I have a data set of 3k observations with a "city, state, zip" free-text variable named Residence which I need to break out into three separate columns. Because many of the addresses are garbage, I've resorted to joining it to sashelp.zipcode on a fuzzy match and then using regular expressions to identify city, state and zip matches. The join creates a data set of 9,866,133 records. Parsing the set takes days. What makes things worse is my set of 3k records is just a small subset of the set I will eventually need to parse monthly. Does anyone have any tips on how to speed things up? I'm using 64-bit base SAS 9.4M6, no fancy data-mining packages.
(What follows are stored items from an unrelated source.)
Computed values

PdAu2In in P4/mmm, neutral In vacancy, 32-atom cell by DFT-PBEsol → density of states within about 0.4 eV of the Fermi level 0.356 states/eV per atom
ytterbium cadmium sulfide (Yb2CdS4) in I4_1/amd, tetragonal, neutral Cd vacancy (VCd), supercell size: 28 atoms by DFT-r2SCAN (remark: doubtful: the average over energy may be far from the value at the Fermi level itself, and can even change the other way) → density of states within about 0.4 eV of the Fermi level 2.790 states/eV per atom
intermetallic Pd2Co8Ni in C2/m, monoclinic by DFT-PBEsol → density of states within about 0.4 eV of the Fermi level 1.046 states/eV per atom, spin polarisation near the Fermi level -64.83 %, largest spin moment on one atom 1.772 μB
chromium molybdenum boride (CrMoB) in P4/nbm, tetragonal by DFT-PBEsol → density of states within about 0.4 eV of the Fermi level 0.753 states/eV per atom
La2Ni2GeAs in P-6m2, neutral Ge interstitial, 24-atom cell by optB86b-vdW → density of states within about 0.4 eV of the Fermi level 0.601 states/eV per atom
Sc10Ge3Te3 in P-62m by rMS-RPBEl → density of states within about 0.4 eV of the Fermi level 0.759 states/eV per atom
Ra2PdO3 in Immm, neutral O vacancy (next to 1 Pd), 30-atom cell by DFT-PBEsol → density of states within about 0.4 eV of the Fermi level 0.249 states/eV per atom
ScAg2Sb in P4/mmm, neutral Ag-on-Sc antisite, 32-atom cell by r2SCAN+SOC → density of states within about 0.4 eV of the Fermi level 0.342 states/eV per atom
lithium nickel phosphide (LiNi2P2) in I4/mmm, tetragonal by WC → density of states within about 0.4 eV of the Fermi level 0.507 states/eV per atom
gold copper tin antimonide (Au2Cu2SnSb) in I4mm, tetragonal by DFT (LDA) → density of states within about 0.4 eV of the Fermi level 0.331 states/eV per atom
zirconium cobalt germanide (Zr3CoGe2) in Pnma, orthorhombic by HSE12 → density of states within about 0.4 eV of the Fermi level 0.390 states/eV per atom
intermetallic MgLaPd2Ga in I-4m2, tetragonal, Si atom occupying a Ga lattice site (SiGa), substituted fraction x = 1/5 by SG4 → density of states within about 0.4 eV of the Fermi level 0.597 states/eV per atom
intermetallic La2PdCu3Al4 in P-4m2, tetragonal, neutral antisite La on the Cu sublattice (LaCu) (4-fold site), supercell size: 40 atoms by DFT-r2SCAN → density of states within about 0.4 eV of the Fermi level 0.573 states/eV per atom
ordered TaWS3.5Te0.5 in P1, triclinic by r2SCAN+D3(BJ) → density of states within about 0.4 eV of the Fermi level 0.427 states/eV per atom
strontium gold phosphide (SrAuP) in Pmmm, orthorhombic by MS-PBEl → density of states within about 0.4 eV of the Fermi level 0.227 states/eV per atom
Sn3Bi6SbAs2 in C2/m, monoclinic by DFT-r2SCAN → density of states within about 0.4 eV of the Fermi level 0.520 states/eV per atom
intermetallic Mg2Y3 in P4/mmm, tetragonal by DFT-PBEsol → density of states within about 0.4 eV of the Fermi level 1.187 states/eV per atom
intermetallic Sc2FeAu in P4/mmm, tetragonal by WC → density of states within about 0.4 eV of the Fermi level 0.654 states/eV per atom
palladium boride (Pd2B) in Pnnm, orthorhombic, Ga atom occupying a Pd lattice site (GaPd), substituted fraction x = 1/16 by DFT-r2SCAN → density of states within about 0.4 eV of the Fermi level 0.230 states/eV per atom
Rh3NiB2 in C2/m, neutral B vacancy (6-fold site), 36-atom cell by HSE12s → density of states within about 0.4 eV of the Fermi level 0.465 states/eV per atom
ordered ZrIn0.5Al0.5 in P4/mmm, tetragonal, Zn atom occupying an Al lattice site (ZnAl), substituted fraction x = 1/8 by DFT-HSE06 → density of states within about 0.4 eV of the Fermi level 0.528 states/eV per atom
ordered Hf1.5Ti1.5CN2 in P3m1, trigonal by HSE12s → density of states within about 0.4 eV of the Fermi level 0.256 states/eV per atom
intermetallic HfPdNiAl in P-3m1, trigonal by DFT-r2SCAN → density of states within about 0.4 eV of the Fermi level 0.481 states/eV per atom
niobium palladium silicide (NbPdSi) in Pnma, orthorhombic by MS1 → density of states within about 0.4 eV of the Fermi level 0.537 states/eV per atom
TiNbCAs in P-3m1, trigonal, neutral antisite C on the As sublattice (CAs), supercell size: 32 atoms by rev-vdW-DF2 → density of states within about 0.4 eV of the Fermi level 0.336 states/eV per atom
Ta9Pd25Si2 in Immm, middle pair by DFT-PBEsol → density of states within about 0.4 eV of the Fermi level 0.431 states/eV per atom, interaction energy of the pair (negative for attraction) 0.171 eV
gold copper silicide (AuCuSi) in F-43m, cubic, neutral O interstitial (O_i), supercell size: 24 atoms by DFT-PBEsol → density of states within about 0.4 eV of the Fermi level 0.331 states/eV per atom
Ni3Fe2Pt in P1 by BEEF-vdW → density of states within about 0.4 eV of the Fermi level 0.969 states/eV per atom, spin polarisation near the Fermi level -59.47 %, largest spin moment on one atom 2.794 μB
cobalt gold silicide (Co2AuSi4) in R-3m, rhombohedral by DFT-r2SCAN → density of states within about 0.4 eV of the Fermi level 0.378 states/eV per atom
CaCu2Al2 in P4/nmm, neutral Al vacancy (5-fold site), 30-atom cell by DFT-r2SCAN → density of states within about 0.4 eV of the Fermi level 0.445 states/eV per atom
HfRh6Sn in P4/mmm by HSEsol → density of states within about 0.4 eV of the Fermi level 0.483 states/eV per atom
Mn4GaGe3 in R3, neutral Mn vacancy (next to 2 Ga, 5 Ge and 6 Mn), 32-atom cell by DFT-PBEsol → density of states within about 0.4 eV of the Fermi level 0.776 states/eV per atom, spin polarisation near the Fermi level -8.12 %, net spin moment of the cell 23.14 μB, largest spin moment on one atom 1.891 μB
First-principles data

At the r2SCAN level, the (11-20) surface of millerite (NiS) (space group R3m) (9.4 Å film) shows a work function of 5.50 eV.

At the PBE level, a (110)-oriented surface of H4FeO2Cl2 (space group C2/m) (5.8 Å thick layer) shows a work function of 4.12 eV.

According to WC, a (001)-oriented surface of AgCa (space group Cmcm) (9.4 Å thick layer) has a work function of 3.17 eV.

According to r2SCAN, the (110) surface of MnCo3 (space group Pmmm) (4.0 Å film) (remark: doubtful: the cells may differ in a second way, such as a distortion that only some of them made, so their differences needn't come from the stated change) has a work function of 4.34 eV.

At the r2SCAN level, the (001) surface of WGeSi (space group Cmcm) (11.6 Å film) shows a work function of 4.40 eV.

According to PBEsol, the (10-11) surface of GeSb2Te4 (space group R-3m) (11.0 Å film) has a work function of 4.40 eV.

At the PBEsol level, a (100)-oriented surface of TiGeSi (space group C2/c) (6.4 Å thick layer) shows a work function of 4.32 eV.

When NiSi (Pnma) is measured, the work function is 4.82 eV. At the PBE level, the (100) surface of MnP-type NiSi (space group Pnma) (5.2 Å film) shows a work function of 4.92 eV.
DFT results

At the optB88-vdW//rev-vdW-DF2 level, the reaction Rh(C2H4)2(acac)* → Rh(C2H4)2* + acac* on Rh(211) precovered with 11.2 B per nm² (1.78 nm² cell, acac: acetylacetonate) (remark: the same calculation in rev-vdW-DF2 missed its lab check on clean surfaces' barriers; DFT didn't follow the whole path; it binds differently on the clean surface) shows an energy of the transition state less that on the clean surface, both relative to the gas of 0.22 eV.
At the r2SCAN+rVV10//rev-vdW-DF2 level, the reaction HCOOH* → HCO* + OH* on Mo(110) precovered with 1.7 PhEt per nm² (1.75 nm² cell, PhEt: ethylbenzene) (remark: the same calculation in rev-vdW-DF2 missed its lab check on clean surfaces' barriers; the search may have missed a lower arrangement of the layer; the clean surface's cell may differ in width) shows an energy of the transition state less that on the clean surface, both relative to the gas of 0.11 eV.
ordered In₂.₅Al₀.₅O₂ [R3̄m] was studied in r²SCAN, where its formation energy equals -1.56 eV per atom.
NH4FeMo2O8 [Pnma] was studied in r2SCAN+U, where its density equals 3.56 g/cm³ and its energy above competing phases equals 44 meV/atom.
Within r²SCAN, Mn8Cu3Ga5 [P4/mmm] is found to have a volume of 13.8 Å³ per atom.
NiZnAsBr [Pm] was studied in r2SCAN+rVV10, where its formation energy equals -0.52 eV per atom.
AuSbS₃ [Pbcm] was studied in r2SCAN+rVV10, where its volume equals 22.6 Å³ per atom.
Within r2SCAN+U, Sr₂BiFeO₆ [C2/m] is found to have a volume of 13.2 Å³ per atom.
Within r2SCAN+U, Sr₂NiIrO₆ [P2₁/c] is found to have a bulk modulus of 151 GPa.
Ta₂VNi₆Ga₃ [P6₃/mmc] was studied in r²SCAN, where its bulk modulus equals 195 GPa.
Within r2SCAN+D4, Ge₂As₂Te₅ [P3̄m1] is found to have a calculated band gap of 0.30 eV.
Within r²SCAN, CuZnGaS₃ [C222] is found to have a bulk modulus of 84 GPa.
Cu₂₅Al₇ [Fm3̄m] was studied in r²SCAN, where its shear modulus equals 36.9 GPa and its Young's modulus equals 103 GPa.
CaTi₂Te₅ [Cmcm] was studied in r²SCAN, where its calculated band gap equals 0.00 eV.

Computed values

With DFT (PBEsol), we obtain for Sn7Ge4Si (space group P3m1) a calculated E_gap of 0.00 eV.
Calculations on ordered In0.5Al0.5N (space group R3m) with GW (G0W0@PBE) yield a calculated E_gap of 1.73 eV. Experimentally, In0.5Al0.5N (alloy, wurtzite, P63mc) has an optical gap of 2.56 eV (film, sputtered on sapphire, degenerate n-type 10^20-10^21 cm-3, Burstein-Moss shifted).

I've tried running the program on my machine versus server SAS, and it takes a million years either way.

data Residences;
length Residence $50;
do Residence=
"MIAMI GARDENS/FL/33055",
"SARASOTA FL/ZIP)",
"TITUSVILLE, FL)",
"ADJUNTAS PRTE/ZIP)",
"OPA LOCKA/TARPON SPRINGS",
"SAINT PETERSBURG/FL/33710",
"DELAND,FL 32720)",
"DORAL, FL 33172)",
"MIAMI FL 33168P)",
"ADEL, GA 31620)",
"OSTRICA, LA 70041)",
"KINGSLAND, GA )",
"MILTON FL 32570)",
"LARGO,FL 32773 )",
"FORT PIERCE/FL/34945",
"+IAMI,FL",
"HOMELESS (850)",
"SABASTIAN, FLZIP)",
"PLANT CITY/TAMPA AREA",
"BUSHNELL, FZIP)"
;
output;
end;
run;

proc sql;
create table ParseThese as
select distinct city
	       ,statecode
	       ,zip
               ,rp.Residence
from sashelp.zipcode right join Residences as rp
on find(compress(Residence),statecode,'it')
or find(compress(Residence),stname(statecode),'it')
or find(compress(Residence),compress(city),'it')
or find(compress(Residence),cats(put(zip,z5.)),'it')
order by Residence;
quit;

*parse address;
data Parsed;
set ParseThese;
if anyalpha(Residence) then do;
   CityPattern=cats("/\b",upcase(city),"\b/");
   StatePattern=cats("/\b",upcase(statecode),"\b|\b",stname(statecode),"\b/");
   CityParser=prxparse(CityPattern);
   StateParser=prxparse(StatePattern);
   CityMatch=ifn(missing(Residence)=missing(city)=0,prxmatch(CityParser,compbl(Residence)),0);
   StateMatch=ifn(missing(Residence)=missing(statecode)=0,prxmatch(StateParser,compbl(Residence)),0);
end;
if anydigit(Residence) then do;
   ZipPattern=cats("/\b",put(zip,z5.),"\b/");
   ZipParser=prxparse(ZipPattern);
   ZipMatch=ifn(missing(Residence)=missing(zip)=0,prxmatch(ZipParser,compbl(Residence)),0);
end;
if missing(CityMatch) then CityMatch=0;
if missing(StateMatch) then StateMatch=0;
if missing(ZipMatch) then ZipMatch=0;
run;

ballardw · Posted 08-01-2020 10:04 PM

@Mike_B wrote:

@ballardw, thank you for the help. I used your suggestion of FINDW for state (I think I'm using the optional arguments correctly to treat anything that isn't a letter as a word boundary?). I couldn't select only on zip code though, because the zip code sometimes doesn't match the city and state, and the data step that follows what I included here ranks records based on best match over all three variables. Also, thanks for the tip about EXCLUDE in PROC SQL. I've never seen that before and have since used it in another program.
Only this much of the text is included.